Recursive/circular locking in serial8250_console_write/serial8250_do_startup

From: Guenter Roeck
Date: Wed Aug 12 2020 - 11:48:16 EST


Hi,

crbug.com/1114800 reports a hard lockup due to circular locking in the
8250 console driver. This is seen if CONFIG_PROVE_LOCKING is enabled.

Problem is as follows:
- serial8250_do_startup() locks the serial (console) port.
- serial8250_do_startup() then disables interrupts if interrupts are
shared, by calling disable_irq_nosync().
- disable_irq_nosync() calls __irq_get_desc_lock() to lock the interrupt
descriptor.
- __irq_get_desc_lock() calls lock_acquire()
- If CONFIG_PROVE_LOCKING is enabled, validate_chain() and check_noncircular()
are called and identify a potential locking error.
- This locking error is reported via printk, which ultimately calls
serial8250_console_write().
- serial8250_console_write() tries to lock the serial console port.
Since it is already locked, the system hangs and ultimately reports
a hard lockup.

I understand we'll need to figure out and fix what lockdep complains about,
and I am working on that. However, even if that is fixed, we'll need a
solution for the recursive lock: Fixing the lockdep problem doesn't
guarantee that a similar problem (or some other log message) won't be
detected and reported sometime in the future while serial8250_do_startup()
holds the console port lock.

Ideas, anyone ? Everything I came up with so far seems clumsy and hackish.

Thanks,
Guenter

****

• _Exercise 1_:
List every distinct function name that the message on recursive locking in the 8250 console driver writes with trailing parentheses, in order of first appearance.
• _Exercise 2_:
Check each statement against the message on recursive locking in the 8250 console driver, answering yes if it agrees or no if it does not, and quote the deciding words: (a) The problem is seen if CONFIG_PROVE_LOCKING is disabled. (b) The locking error is reported via printk. (c) The writer finds the ideas they came up with so far clean and elegant.

****

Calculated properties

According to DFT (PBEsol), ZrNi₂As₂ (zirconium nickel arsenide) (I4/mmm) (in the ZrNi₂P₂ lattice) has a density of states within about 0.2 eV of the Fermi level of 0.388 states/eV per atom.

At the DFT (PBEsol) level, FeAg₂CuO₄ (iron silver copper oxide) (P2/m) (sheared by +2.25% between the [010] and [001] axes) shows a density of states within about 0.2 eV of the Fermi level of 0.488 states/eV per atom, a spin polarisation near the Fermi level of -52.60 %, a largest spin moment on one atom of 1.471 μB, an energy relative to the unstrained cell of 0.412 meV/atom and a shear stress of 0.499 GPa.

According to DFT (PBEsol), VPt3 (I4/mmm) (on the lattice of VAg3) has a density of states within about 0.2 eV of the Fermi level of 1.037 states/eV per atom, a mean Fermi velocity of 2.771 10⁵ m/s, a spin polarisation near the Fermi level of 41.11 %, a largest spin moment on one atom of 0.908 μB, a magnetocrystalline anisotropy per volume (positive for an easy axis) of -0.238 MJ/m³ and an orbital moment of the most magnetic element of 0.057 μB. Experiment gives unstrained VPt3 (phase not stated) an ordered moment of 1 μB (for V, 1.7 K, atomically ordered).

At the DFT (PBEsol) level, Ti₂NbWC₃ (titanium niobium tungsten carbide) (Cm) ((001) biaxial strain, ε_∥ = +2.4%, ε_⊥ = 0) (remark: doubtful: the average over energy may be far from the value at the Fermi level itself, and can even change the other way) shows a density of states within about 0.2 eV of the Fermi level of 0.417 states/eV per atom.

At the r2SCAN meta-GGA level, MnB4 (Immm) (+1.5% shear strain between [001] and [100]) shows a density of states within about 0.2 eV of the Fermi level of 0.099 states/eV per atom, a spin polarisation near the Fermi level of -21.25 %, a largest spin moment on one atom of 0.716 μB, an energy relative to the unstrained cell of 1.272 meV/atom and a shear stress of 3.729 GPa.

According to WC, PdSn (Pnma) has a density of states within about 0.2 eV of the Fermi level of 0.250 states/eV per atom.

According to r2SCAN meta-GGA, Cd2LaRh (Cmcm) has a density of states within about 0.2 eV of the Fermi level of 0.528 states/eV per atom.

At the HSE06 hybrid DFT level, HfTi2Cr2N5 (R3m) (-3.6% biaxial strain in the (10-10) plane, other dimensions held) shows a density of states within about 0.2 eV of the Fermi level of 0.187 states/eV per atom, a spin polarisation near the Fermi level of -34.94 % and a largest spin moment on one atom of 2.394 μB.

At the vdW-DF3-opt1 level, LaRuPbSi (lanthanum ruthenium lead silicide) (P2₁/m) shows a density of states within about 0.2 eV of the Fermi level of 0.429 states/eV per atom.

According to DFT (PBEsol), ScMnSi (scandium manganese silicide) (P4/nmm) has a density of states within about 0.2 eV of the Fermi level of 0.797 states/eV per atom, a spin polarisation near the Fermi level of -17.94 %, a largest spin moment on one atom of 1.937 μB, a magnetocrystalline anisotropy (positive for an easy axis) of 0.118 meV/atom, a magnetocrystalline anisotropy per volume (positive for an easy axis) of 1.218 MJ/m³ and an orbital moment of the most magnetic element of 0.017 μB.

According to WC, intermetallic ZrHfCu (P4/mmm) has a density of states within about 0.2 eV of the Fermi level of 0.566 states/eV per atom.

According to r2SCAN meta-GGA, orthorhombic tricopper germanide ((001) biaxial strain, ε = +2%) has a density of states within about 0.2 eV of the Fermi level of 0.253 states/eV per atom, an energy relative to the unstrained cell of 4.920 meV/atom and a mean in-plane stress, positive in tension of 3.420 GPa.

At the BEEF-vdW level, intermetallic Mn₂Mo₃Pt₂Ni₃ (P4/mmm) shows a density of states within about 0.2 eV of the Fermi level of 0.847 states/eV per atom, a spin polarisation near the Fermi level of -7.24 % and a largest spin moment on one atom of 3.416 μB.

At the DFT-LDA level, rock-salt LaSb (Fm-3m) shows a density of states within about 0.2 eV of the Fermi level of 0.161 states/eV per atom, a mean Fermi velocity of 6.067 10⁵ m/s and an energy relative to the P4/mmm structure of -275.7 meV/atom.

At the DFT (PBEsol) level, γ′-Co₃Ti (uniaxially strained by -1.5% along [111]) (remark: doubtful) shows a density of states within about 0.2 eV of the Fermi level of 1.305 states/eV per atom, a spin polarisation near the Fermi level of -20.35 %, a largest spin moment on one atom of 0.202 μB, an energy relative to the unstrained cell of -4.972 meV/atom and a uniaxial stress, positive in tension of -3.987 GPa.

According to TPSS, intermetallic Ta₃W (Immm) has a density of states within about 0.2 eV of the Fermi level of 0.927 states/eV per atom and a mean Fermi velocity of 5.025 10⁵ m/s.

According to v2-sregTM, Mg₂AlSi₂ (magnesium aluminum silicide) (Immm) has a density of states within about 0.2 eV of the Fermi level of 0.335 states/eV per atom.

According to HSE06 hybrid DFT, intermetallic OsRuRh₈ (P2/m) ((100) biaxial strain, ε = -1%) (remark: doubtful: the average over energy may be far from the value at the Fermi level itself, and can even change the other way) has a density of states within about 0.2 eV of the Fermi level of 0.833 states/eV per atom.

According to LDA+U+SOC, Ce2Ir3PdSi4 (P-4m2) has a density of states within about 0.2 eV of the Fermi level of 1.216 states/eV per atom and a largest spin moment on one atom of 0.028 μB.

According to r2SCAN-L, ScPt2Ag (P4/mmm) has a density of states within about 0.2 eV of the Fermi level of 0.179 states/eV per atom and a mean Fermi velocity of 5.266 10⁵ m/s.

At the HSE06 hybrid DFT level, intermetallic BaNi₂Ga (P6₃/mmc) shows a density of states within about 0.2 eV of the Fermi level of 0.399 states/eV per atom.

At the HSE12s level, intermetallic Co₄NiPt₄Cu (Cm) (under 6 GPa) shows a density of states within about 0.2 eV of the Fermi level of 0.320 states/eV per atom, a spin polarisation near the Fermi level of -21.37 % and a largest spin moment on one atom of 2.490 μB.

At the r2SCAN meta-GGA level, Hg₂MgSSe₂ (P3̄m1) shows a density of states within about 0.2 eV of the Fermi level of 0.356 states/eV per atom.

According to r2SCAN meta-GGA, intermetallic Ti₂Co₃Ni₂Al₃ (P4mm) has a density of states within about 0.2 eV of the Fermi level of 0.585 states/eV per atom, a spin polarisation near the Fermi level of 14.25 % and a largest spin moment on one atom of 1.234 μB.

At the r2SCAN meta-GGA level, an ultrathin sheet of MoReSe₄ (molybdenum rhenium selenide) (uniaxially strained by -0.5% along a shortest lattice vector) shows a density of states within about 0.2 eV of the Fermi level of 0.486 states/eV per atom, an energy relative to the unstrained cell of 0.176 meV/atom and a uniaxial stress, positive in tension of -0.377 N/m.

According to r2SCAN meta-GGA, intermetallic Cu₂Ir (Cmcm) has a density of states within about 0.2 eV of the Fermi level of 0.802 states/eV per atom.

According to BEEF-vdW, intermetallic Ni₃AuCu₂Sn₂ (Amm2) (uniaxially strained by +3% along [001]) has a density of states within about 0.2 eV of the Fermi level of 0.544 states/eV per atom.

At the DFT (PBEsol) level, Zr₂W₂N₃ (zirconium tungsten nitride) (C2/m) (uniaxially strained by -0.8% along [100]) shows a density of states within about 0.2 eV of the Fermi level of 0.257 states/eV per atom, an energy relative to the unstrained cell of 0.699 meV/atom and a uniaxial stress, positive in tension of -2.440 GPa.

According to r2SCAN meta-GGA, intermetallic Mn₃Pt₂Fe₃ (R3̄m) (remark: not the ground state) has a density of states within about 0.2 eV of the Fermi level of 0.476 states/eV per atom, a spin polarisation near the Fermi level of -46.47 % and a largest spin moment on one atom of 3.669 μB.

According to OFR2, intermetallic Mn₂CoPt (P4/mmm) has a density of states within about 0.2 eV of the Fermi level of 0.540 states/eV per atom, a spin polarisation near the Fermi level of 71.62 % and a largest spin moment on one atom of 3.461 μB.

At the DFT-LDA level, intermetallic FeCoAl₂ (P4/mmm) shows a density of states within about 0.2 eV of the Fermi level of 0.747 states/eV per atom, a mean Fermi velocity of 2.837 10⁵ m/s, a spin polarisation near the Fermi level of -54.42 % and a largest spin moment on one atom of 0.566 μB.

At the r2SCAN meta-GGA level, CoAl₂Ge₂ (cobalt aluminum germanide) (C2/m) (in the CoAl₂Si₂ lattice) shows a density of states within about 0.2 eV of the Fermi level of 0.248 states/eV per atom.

****

• _Your solution 1_:
- serial8250_do_startup()
- disable_irq_nosync()
- __irq_get_desc_lock()
- lock_acquire()
- validate_chain()
- check_noncircular()
- serial8250_console_write()

• _Your solution 2_:
(a) No: "This is seen if CONFIG_PROVE_LOCKING is enabled."
(b) Yes: "This locking error is reported via printk"
(c) No: "Everything I came up with so far seems clumsy and hackish."